Guinier graduated from Harvard University’s Radcliffe College in 1971 and Yale Law School in 1974, according to her curriculum vitae posted on the law school’s website. She worked in the Civil Rights Division of the U.S. Department of Justice during the Carter administration and later at the NAACP Legal Defense Fund.

When then-President Bill Clinton nominated Guinier in 1993 to lead the DOJ’s Civil Rights Division, she was a law professor at the University of Pennsylvania, the Washington Post reports. Some Republicans and Democrats drew criticism for the nomination from pieces that Guinier wrote, including a 1991 article in the University of Michigan Law School’s Michigan Law Review, titled “The Triumph of Tokenism: The Voting Rights Act and the Theory of Black Electoral Success.”

Clinton withdrew Guinier’s nomination after she was branded a “quota queen” by conservative critics, while supporters argued that her ideas were not that radical. She also was the target of a smear campaign, the Washington Post reported in a 1993 article.

AP Lani Guinier 2 Lani Guinier speaks at the annual meeting of the American Society of Newspaper Editors in April 1994 in Washington. File photo by Charles Tasnadi/The Associated Press.

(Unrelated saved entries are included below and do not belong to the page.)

O 4.253 6.799 -3.932
O 6.338 9.096 -3.934
O 3.923 1.04 -3.807
O 6.668 4.254 -3.803
O 1.372 6.34 -3.814
O 9.222 9.552 -3.804
Dy 5.291 2.643 -2.993
Dy 0.007 7.954 -2.992
Dy 7.61 0.006 -2.646
Dy 2.99 5.307 -2.646
Dy 8.295 5.298 -2.648
Dy 2.292 10.584 -2.626
Dy 0.006 2.63 -2.299
Dy 5.297 7.954 -2.304
O 9.181 1.114 -1.556
O 1.377 4.273 -1.492
O 6.665 6.338 -1.505
O 3.944 9.565 -1.495
O 6.321 1.493 -1.376
O 4.252 3.806 -1.376
O 9.549 6.797 -1.379
O 1.128 9.025 -1.432
O 1.531 1.398 -1.087
O 6.797 9.225 -1.051
O 9.103 3.942 -1.038
O 3.807 6.672 -1.043
Dy 5.301 -0.001 0
Dy 7.97 2.297 -0.013
Dy 2.641 2.986 -0.005
Dy 0 5.303 -0.004
Dy 5.298 5.298 -0.004

A periodic cell (Dy31GeO48, charge +1), relaxed in HSE06:
80
Lattice="0 0 -10.5989 0 10.5989 0 10.5989 0 0" pbc="T T T"
Dy 7.996 2.243 -10.562
Dy 2.63 2.964 -10.559
O 9.291 9.349 -9.801
O 3.839 1.379 -9.556
O 6.83 3.916 -9.562
O 1.498 6.722 -9.571
O 9.8 1.307 -9.352
O 1.247 9.8 -9.297
O 1.042 3.84 -9.222
O 6.358 6.825 -9.25
O 4.173 9.105 -9.244
O 6.719 1.03 -9.102
O 3.922 4.246 -9.099
O 9.239 6.424 -9.108
Dy 0.036 7.996 -8.358
Dy 5.326 2.659 -8.289
Dy 2.963 0.041 -7.97
Dy 7.622 5.319 -7.959
Dy 8.354 10.563 -8
Dy 2.31 5.326 -7.944
Dy 0.041 2.631 -7.635
Dy 5.278 7.957 -7.627
O 1.379 1.044 -6.761
O 9.245 4.241 -6.826
O 3.921 6.359 -6.788
O 6.683 9.559 -6.834
O 4.245 1.502 -6.678
O 6.358 3.814 -6.679
O 1.037 6.831 -6.686
O 9.566 9.099 -6.725
O 9.104 1.358 -6.427
O 1.502 3.923 -6.355
O 6.784 6.677 -6.362
O 3.775 9.247 -6.361
Dy 0 -0.001 -5.303
Dy 5.299 0 -5.302
Dy 2.655 2.311 -5.273
Dy 7.955 2.974 -5.322
Dy 0 5.298 -5.301
Dy 5.298 5.299 -5.302
Dy 2.641 7.624 -5.284
Dy 7.941 8.287 -5.328
O 9.095 6.674 -4.25
O 6.824 1.352 -4.242
O 3.813 3.922 -4.243
O 1.492 9.24 -4.177
O 1.029 1.498 -3.879
O 9.557 3.766 -3.918
O 4.238 6.784 -3.925
O 6.351 9.096 -3.926
O 3.915 1.038 -3.77
O 6.676 4.239 -3.816
O 1.351 6.359 -3.778
O 9.219 9.555 -3.844
Dy 5.317 2.641 -2.977
Dy 10.554 7.968 -2.967
Dy 8.287 5.273 -2.659
Dy 2.243 0.037 -2.605
Dy 2.972 5.278 -2.646
Dy 7.634 10.554 -2.633
Dy 5.271 7.941 -2.315
Dy 10.562 2.603 -2.247
O 1.357 4.174 -1.494
O 6.674 6.351 -1.505
O 3.876 9.568 -1.502
O 6.424 1.493 -1.361
O 4.239 3.775 -1.354
O 9.554 6.758 -1.381
O 9.349 0.8 -1.309
O 0.8 9.291 -1.253
O 9.098 3.876 -1.033
O 3.766 6.682 -1.043
O 6.756 9.219 -1.047
O 1.304 1.248 -0.801
Dy 5.298 0 -0.003
Ge 10.597 0 -0.001
Dy 5.298 5.3 -0.002
Dy 10.597 5.299 -0.002
Dy 7.967 7.634 -0.046
Dy 2.6 8.354 -0.041

A periodic cell (Dy31GeO48, net moment 1 μB), relaxed in HSE06:
80
Lattice="0 0 -10.5989 0 10.5989 0 10.5989 0 0" pbc="T T T"
Dy 7.977 2.269 -10.597
Dy 2.63 2.972 -10.584
Ge 10.563 0.073 -10.523
O 3.827 1.38 -9.562
O 6.817 3.923 -9.564
O 1.5 6.703 -9.562
O 9.155 9.287 -9.639
O 9.736 1.36 -9.329
O 6.351 6.811 -9.251
O 1.035 3.821 -9.233
O 4.224 9.117 -9.232
O 1.279 9.716 -9.223
O 6.713 1.051 -9.1
O 3.923 4.251 -9.107
O 9.236 6.378 -9.114
Dy 5.311 2.655 -8.297
Dy 0.012 7.997 -8.349
Dy 2.976 0.024 -7.976
Dy 2.303 5.314 -7.957
Dy 7.615 5.313 -7.964
Dy 8.315 10.566 -7.975
Dy 0.033 2.637 -7.622
Dy 5.288 7.953 -7.627
O 1.376 1.044 -6.78
O 9.235 4.238 -6.829
O 3.925 6.346 -6.807
O 6.673 9.555 -6.819
O 4.25 1.501 -6.677
O 6.349 3.808 -6.681
O 1.032 6.813 -6.694
O 9.562 9.096 -6.694
O 9.102 1.372 -6.406
O 1.5 3.919 -6.358
O 6.789 6.673 -6.36
O 3.786 9.234 -6.368
Dy 10.595 0.001 -5.302
Dy 2.649 2.297 -5.282
Dy 7.95 2.98 -5.317
Dy 5.296 5.299 -5.306
Dy 10.592 5.295 -5.313
Dy 2.639 7.61 -5.308
Dy 7.947 8.286 -5.315
Dy 5.29 10.593 -5.299
O 6.811 1.356 -4.257
O 3.8 3.924 -4.255
O 9.082 6.652 -4.274
O 1.494 9.237 -4.273
O 1.034 1.491 -3.895
O 9.556 3.773 -3.931
O 4.246 6.796 -3.935
O 6.345 9.092 -3.936
O 3.915 1.032 -3.786
O 6.668 4.243 -3.813
O 1.362 6.334 -3.814
O 9.222 9.554 -3.825
Dy 5.302 2.638 -2.993
Dy 10.594 7.954 -2.994
Dy 2.981 5.294 -2.652
Dy 8.29 5.282 -2.66
Dy 2.248 10.582 -2.602
Dy 7.628 10.578 -2.639
Dy 10.573 2.607 -2.27
Dy 5.287 7.949 -2.312
O 1.367 4.213 -1.503
O 6.67 6.343 -1.514
O 3.935 9.582 -1.504
O 9.261 0.962 -1.416
O 6.376 1.505 -1.368
O 4.24 3.78 -1.371
O 9.548 6.775 -1.393
O 1.068 9.05 -1.417
O 6.784 9.224 -1.051
O 9.1 3.909 -1.033
O 3.791 6.673 -1.048
O 1.368 1.284 -0.89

Guinier, who met Clinton and Hillary Rodham Clinton in law school and was a classmate of U.S Supreme Court Justice Clarence Thomas, remained in academics following her nomination. The author of various books, she was one of the first to do significant research on implicit bias at school and work. She also explored how “testocratic merit,” based on exams, rankings and prestige in education, undermines democracy, Inside Higher Ed reports.

She is survived by her husband, Nolan Bowie, a fellow emeritus and adjunct lecturer at Harvard University’s John F. Kennedy School of Government; her son, Nikolas Bowie, a professor at Harvard Law School; and a stepdaughter, Dana Rice.